Evidence of Small Comet "Storms"
Confirmed by NASA's Polar Spacecraft

An analysis of "atmospheric holes" produced by small comets in images of the Earth taken by a camera aboard NASA's Polar spacecraft shows a remarkable seasonal variation. Two physicists at the University of Iowa, Louis A. Frank and John B. Sigwarth, have found that the influx of small comets into the Earth's atmosphere is 10 times greater in early November than in mid-January, when the small comet rate diminishes dramatically. Figure D
Most significantly, this is the same seasonal variation they discovered 16 years ago in the atmospheric hole data found in images from a different camera aboard a different spacecraft, Dynamics Explorer-1, which traveled a different orbit than the Polar spacecraft. Frank regards this new analysis a fatal blow to the continuing claims of critics that atmospheric holes are nothing but "instrument noise." Figure E
These new results also suggest that the small comets storms are at least 40 years old. While the Polar spacecraft provides data for the 1990s, and the Dynamics Explorer-1 spacecraft gathered data during the 1980s, the oldest data set showing the influx of small comets into the Earth's atmosphere dates back to 1955. Using forward scatter radar, two Canadian scientists, E. L. Vogan and L. L. Campbell, had found exactly the same seasonal variation, a November high and January low, in their non-shower, or sporadic, radar meteor rate. Figure F

Why the atmospheric hole rate should correlate so well with the meteor rate measured by forward scatter radar is no mystery. After all, small comets are just a part of the meteoric dust and debris that orbits the Sun and falls into the Earth's atmosphere on a daily basis.
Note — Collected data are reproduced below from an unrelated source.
orthorhombic BeGeN2 (space group Pna21, No. 33), H in an interstitial position (H_i), at the chemical potential limit most favorable to the defect by ML-r²SCAN with HSE06 band edges (remark: further charges may be stable) -> formation energy with Fermi level in mid gap 2.34 eV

Predictions of a model fitted to DFT for real and hypothetical materials.

Calculations on V4AlTe4O4 (space group #216) with ML-r2SCAN+rVV10 (remark: without LO-TO splitting) yield a maximum zone-center phonon frequency (no LO-TO splitting) of 649 cm⁻¹.

Calculations on a Ti3Sb contact to GaN (000-1) with ML-r2SCAN meta-GGA yield an interface energy per unit area of -1.22 J/m^2.

Calculations on the (001) face of HfZnO3 (space group #62) with ML-r2SCAN meta-GGA yield an ionization energy of 6.53 eV.

With ML-r2SCAN meta-GGA, we obtain for amorphous Ca58Zr42 (remark: a learned potential made the glass) a per-atom formation energy of 0.20 eV per atom.

Calculations on Va_Tb in CuTb3SiSe7 (space group #173) with ML-r2SCAN+rVV10 with HSE06 band edges (remark: further charges may be stable; 4f levels left out) yield a charge-state transition level (+1/0) referenced to the VBM of 0.30 eV.

Calculations on Zn3Mo4Sc2C3 (space group #15) with ML-r2SCAN meta-GGA yield a predicted band gap Eg of 0.00 eV.

Calculations on the Ta_K–K_Ta double antisite in TaKTe2 (space group #194) (charge: 0) with ML-r2SCAN meta-GGA yield a site-exchange energy for two neighboring atoms of 4.35 eV.

With ML-HSE06 hybrid DFT, we obtain for BaRb4Si3O9 (space group #155) an optical dielectric constant of 2.49.

Calculations on Ag4GeO4 (space group #86) with ML-r2SCAN meta-GGA yield a r2SCAN electronic dielectric constant of 5.69.

Calculations on Cd26AgSe26At (space group #216) with ML-HSE06 hybrid DFT yield a predicted band gap Eg of 1.18 eV.

With ML-r2SCAN meta-GGA, we obtain for amorphous Fe75Nb25 (remark: a learned potential made the glass; the modulus is about 15% above a fully relaxed glass's) a modulus of elasticity in tension of 138 GPa.

With ML-r2SCAN meta-GGA, we obtain for RuFe35N36 (space group #8) a modulus of rigidity (G) of 68 GPa.

Calculations on an In contact to InGaP2 (001) with ML-r2SCAN meta-GGA yield an interface energy per unit area of 0.34 J/m^2.

With ML-r2SCAN+rVV10, we obtain for Rh6Zr5 (space group #194) a formation enthalpy of -0.83 eV per atom.

Calculations on the GaP/GaAs1−xPx (x = 0.6875) interface on a (001) InP substrate with ML-HSE06+SOC (remark: this method failed a lab check) yield a conduction band step from GaP to GaAs0.3125P0.6875 of 0.10 eV.

Calculations on In7Cu21Si2Pt3 (space group #221) with ML-r2SCAN meta-GGA yield an electron-phonon resistivity at 300 K of 14.2 μΩ cm.

Calculations on SrF2 (110) covered by Cu (001) with ML-r2SCAN+rVV10 with HSE06 band edges yield an electron injection barrier of 3.85 eV.

Calculations on the (001) surface of RbIr2In2 (space group I4/mmm) with an ML model of the study of adsorption in HSE06 (starting from r2SCAN's structures) yield a HSE06-calculated carbon adsorption energy ΔE_C of 3.95 eV.

Calculations on the (210) surface of Sr3TaN (space group Pm-3m) with ML-DFT (PBEsol) yield a surface energy of 0.56 J/m^2.

Calculations on a solid solution of titanium in molybdenum at a temperature of 600 K with ML-r2SCAN meta-GGA yield a segregation free energy at grain boundaries (ΔF_seg) of -0.10 eV.

With ML-r2SCAN+rVV10, we obtain for amorphous Si0.81W0.14Ge0.05O2.14 (remark: a learned potential made the glass) a per-atom formation energy of -2.76 eV per atom.

Calculations on the (10-10) face of Cu2Zn3La (space group #191) with ML-RPBE yield a ΔE_N (RPBE) of -1.27 eV.

Calculations on amorphous Fe55Al29Ca16 oxynitride with 59% N with ML-r2SCAN+rVV10 (remark: a learned potential made the glass) yield a modulus of elasticity in tension of 125 GPa.

With ML-HSE06 hybrid DFT, we obtain for K2SO4 (space group #14) a predicted band gap Eg of 7.18 eV.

Q: What does ML-DFT-r2SCAN give for Sc2Mg2PtBaZn2 in P-4m2, no. 115?
A: The bandgap calculated with spin–orbit coupling (SOC) is 0.00 eV.

Q: What does ML-DFT-HSE06 give for MgZrSi2O7 in P21/c, no. 14?
A: The bandgap calculated with spin–orbit coupling (SOC) is 6.71 eV.

Task: estimate the ML-DFT-r2SCAN result for MnCoAs2 in Pmn21, no. 31.
Answer: bandgap calculated with spin–orbit coupling (SOC) 0.00 eV

Q: What does ML-r2SCANh give for Zn8RhTi7N16 in P1, no. 1?
A: The bandgap calculated with spin–orbit coupling (SOC) is 1.36 eV.

Q: What does ML-DFT-r2SCAN give for Hf3Zn2Ir in P4/mmm, no. 123?
A: The bandgap calculated with spin–orbit coupling (SOC) is 0.00 eV.

Q: What does ML-r2SCAN+rVV10 give for (Te4)(S2O6) in P-1, no. 2?
A: The bandgap calculated with spin–orbit coupling (SOC) is 2.18 eV.

Q: What does ML-DFT-r2SCAN give for Cu5Ni5Sn4Sb4 in I4/mmm, no. 139?
A: The bandgap calculated with spin–orbit coupling (SOC) is 0.00 eV.

Task: estimate the ML-DFT-r2SCAN result for Ca10Th2MnIr10 in C2/m, no. 12.
Answer: bandgap calculated with spin–orbit coupling (SOC) 0.00 eV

Values estimated by a neural network (not first-principles results)

CsAgS$_{3}$ in C2/m, monoclinic | ML-r2SCAN+rVV10 | effective hole mass: 1.6 m₀
Pa(SO$_{4}$)$_{2}$F in P-3m1, trigonal | ML-DFT (r2SCAN) | effective hole mass: 5 m₀
C$_{9}$H$_{11}$ClN$_{2}$O in Fmm2, orthorhombic | ML-r2SCAN+rVV10 | effective hole mass: 7 m₀
Os4ZnAl6Si in P2 | ML-DFT (r2SCAN) | effective hole mass: 0.5 m₀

Predictions of a model fitted to DFT for possibly hypothetical materials:

amorphous Ta64Sc26Hf10 oxide; ML-r2SCAN+rVV10 (remark: a learned potential made the glass); mass density (ρ): 7.22 g/cm3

Q: What does ML-r2SCAN+rVV10 give for KRb₃Zr₄Ag₄S₁₂ (P1̄)?
A: The atomization energy per atom with SOC is 4.53 eV atom⁻¹.

Q: What does ML-r2SCAN give for TmAu₄ (I4/m)?
A: The atomization energy per atom with SOC is 4.31 eV atom⁻¹.

Task: estimate the ML-r2SCAN result for Sr₃In₄Ag₁₇Au₂ (Immm).
Answer: atomization energy per atom with SOC 2.91 eV atom⁻¹

Task: estimate the ML-r2SCAN result for Ni2PtPdSi2 (P4mm).
Answer: atomization energy per atom with SOC 5.28 eV atom⁻¹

Crystal, Theory, Remark, Gravimetric density [g/cm3]
"amorphous Fe-Cu-P (19 at.% Cu and 17 at.% P, balance Fe)", ML-r2SCAN meta-GGA, a learned potential made the glass, 7.39
"amorphous SiAlYON (22.6 at.% Si, 9.8 at.% Al, 5.3 at.% Y, 51.1 at.% O and 11.2 at.% N)", ML-r2SCAN+rVV10, a learned potential made the glass, 3.09
"amorphous Fe-Zr (19 at.% Zr, balance Fe)", ML-r2SCAN meta-GGA, a learned potential made the glass, 7.46
amorphous lanthanum hafnium titanium oxide (La0.45Hf0.28Ti0.27O1.775), ML-r2SCAN+rVV10, a learned potential made the glass, 6.55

Surrogate-model predictions for real and hypothetical materials:

double perovskite Ba2InSbO6 was studied in ML-DFT-r2SCAN, where its high-frequency dielectric constant equals 4.22.
Within ML-DFT-HSE06, tetragonal Pr2Ni2O3Se2 (I4/mmm, #139) is found to have a high-frequency dielectric constant of 6.61.
tetragonal Ca4Zn11O15 (I-42m, #121) was studied in ML-DFT-r2SCAN, where its high-frequency dielectric constant equals 3.97.
Within ML-DFT-HSE06, V2(PO4)F (I41/amd) is found to have a high-frequency dielectric constant of 3.18.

Machine-learning estimates for known or invented materials (not simulated directly).

According to ML-r2SCAN+rVV10, MgMn3Se4 [Pmn21] (at 300 K) has a lattice thermal conductivity κl in the absence of isotopic disorder of 7.8 W m⁻¹ K⁻¹.
According to ML-r2SCAN+rVV10, cubic CoSiTa [#216] has a κL (avg., isotopically pure, 300 K, r2SCAN-BTE) of 41 W m⁻¹ K⁻¹.
According to ML-r²SCAN, tetragonal CdGeNa₂O₄ [#121] (at 300 K) has a lattice thermal conductivity κl in the absence of isotopic disorder of 5.2 W m⁻¹ K⁻¹.
According to ML-r2SCAN+rVV10, Cs4LaAc3S8 [R-3m] (at 300 K) has a lattice thermal conductivity κl in the absence of isotopic disorder of 2.05 W m⁻¹ K⁻¹.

Learned estimates of DFT results for real and hypothetical materials (not calculations):

formula	space group	system	method	remark	result
rhombohedral In4Ge3O12	R-3	point defect Cl_O	ML-HSE06	further charges may be stable	(+/0) thermodynamic transition level above the valence band edge 3.27 eV
hexagonal SrNi2N2	P6/m	-	ML-r2SCAN	-	bare plasma frequency ωpl 2.36 eV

# Predictions of a model fitted to DFT for real and hypothetical materials

[ML-HSE06] K₄HgNp₃O₁₂ (#59): clamped-ion dielectric permittivity ε(∞) = 3.91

According to ML-r2SCAN+rVV10, the (001) surface of orthorhombic Pd$_{3}$Cs$_{2}$ (space group Immm, No. 71) has a work function Φ of 1.52 eV.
A fitted model's guesses for materials that may not exist (not simulated directly).

compound & symmetry & theory & result \\
\hline
tetragonal Ni2CsS2 & I4/mmm & ML-r2SCAN meta-GGA & maximum local spin magnetic moment μ_spin within a sphere 0.92 μ_B \\
AlCd2Au18 & I4/m & ML-r2SCAN meta-GGA & 66 component of the elastic stiffness tensor in Voigt notation 19.4 GPa \\
monoclinic ordered Rb0.5K0.25Cs0.25Br & P2/m & ML-r²SCAN+rVV10 & atomization energy per atom with SOC 3.06 eV per atom \\
rhombohedral CoMg2S3O14 & R-3m & ML-r²SCAN+U & m_e* (DOS) 11.8 m₀ \\
Ba3As6Pd2S16 & P2 & ML-r²SCAN+rVV10 and r²SCAN & largest effective transverse piezoelectric coefficient of a clamped film 0.223 C/m² \\
tetragonal GaInZnSe4 & I-4 & ML-r²SCAN+rVV10 and r²SCAN & largest longitudinal piezoelectric voltage constant 33 mV m/N \\
tetragonal GeS2 & I-42d & ML-HSEsol & net magnetic moment μ 0.000 μ_B/atom \\
monoclinic C13H11BrN2Pt3Mo & P2_1 & ML-r²SCAN+rVV10 & energy separation between the two lowest conduction bands 0.04 eV \\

Predictions of a model fitted to DFT for possibly hypothetical materials (not calculations)

ML-r2SCAN + spin-orbit coupling gives Cs₃Rb₃Zn₄Cl₁₄ in Pnn2 a r2SCAN+SOC band gap of 4.77 eV.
At the ML-r2SCAN level, crystalline MoTa on amorphous HfO2, interfacial oxygen 4.5 nm⁻² (remark: a learned potential made the glass) shows an unrelaxed work of separation of 2.9 J m-2. At the ML-r2SCAN level, Al2Pt2Sc (P4/nmm) shows a K0 of 148 GPa. According to ML-r2SCAN, post-spinel Ru2NaO4 has a bulk resistivity at room temperature of 95 μΩ-cm. According to ML-r2SCAN+rVV10, Bi6Zr3Pu6Na6S28 (P21) has a predicted energy gap of 0.5 eV. According to ML-r2SCAN, TiCa6O8 (Fm-3m) (at 300 K) has a phonon thermal conductivity of the isotopically pure crystal of 8 W/mK. At the ML-r2SCAN level, AlCr8Ti3 (R3m) shows an E_f of 0.1 eV atom⁻¹. At the ML-r2SCAN level, Pd3In on amorphous HfO2, interfacial oxygen 7 nm⁻² (remark: a learned potential made the glass) shows an unrelaxed work of separation of 2.9 J m-2. According to ML-r2SCAN and r2SCAN+rVV10, Ba5AlGe3P5 (Cm) has a low-frequency dielectric constant of 18.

crystal & space group & theory & shear modulus of elasticity [GPa] \\
\hline
rhombohedral Ca$_2$YZr$_2$Cu$_9$Hg$_7$ & R3m, no. 160 & ML-r2SCAN & 32.5 \\
orthorhombic calcium silicide (Ca$_3$Si$_4$) & Immm, no. 71 & ML-r2SCAN & 42.4 \\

A fitted model's guesses (not simulated directly)

At the ML-DFT (r2SCAN) level, Nb3Au on BeTe(001) shows an energy per unit interface area of 0.99 J/m2.
At the ML-DFT (r2SCAN) level, scandium diboride/aluminum phosphide (110) shows an energy per unit interface area of 1.19 J/m2.
According to ML-DFT (r2SCAN), Ta2AlC/germanium (111) has an energy per unit interface area of 0.64 J/m2.
According to ML-DFT (r2SCAN), molybdenum monoboride/AlGaN2 (10-10) has an energy per unit interface area of 2.55 J/m2.
At the ML-DFT (r2SCAN) level, Y3Si5/SiGe (100) shows an energy per unit interface area of 0.73 J/m2.
At the ML-DFT (r2SCAN) level, Y5Ge3/InGaAs2 (001) shows an energy per unit interface area of -1.08 J/m2.
According to ML-DFT (r2SCAN), ZrCr2 on CdS(0001) has an energy per unit interface area of -0.79 J/m2.
According to ML-DFT (r2SCAN), yttrium monosulfide/gallium nitride (0001) has an energy per unit interface area of 0.72 J/m2.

Because the weakly bound small comets and mantle debris are expected to produce ionization at higher altitudes than stony or iron meteoroids, forward scatter radar--which is much more sensitive to ionization at higher altitudes than backscatter radar--is ideally suited to reflect the infall of small comets. (Backscatter radar events, on the other hand, are dominated by the infall of iron and stony meteoroids.) So with this 1955 radar data set included,the current influx of small comets appears to have continued at least from 1955 to 1998, or more than 40 years.

This finding on seasonal variations in the appearance of atmospheric holes and the associated small comets adds to the mounting evidence for the reality of the phenomenon. "These observations are truly exciting," says Frank," and they prove conclusively that the atmospheric holes are real."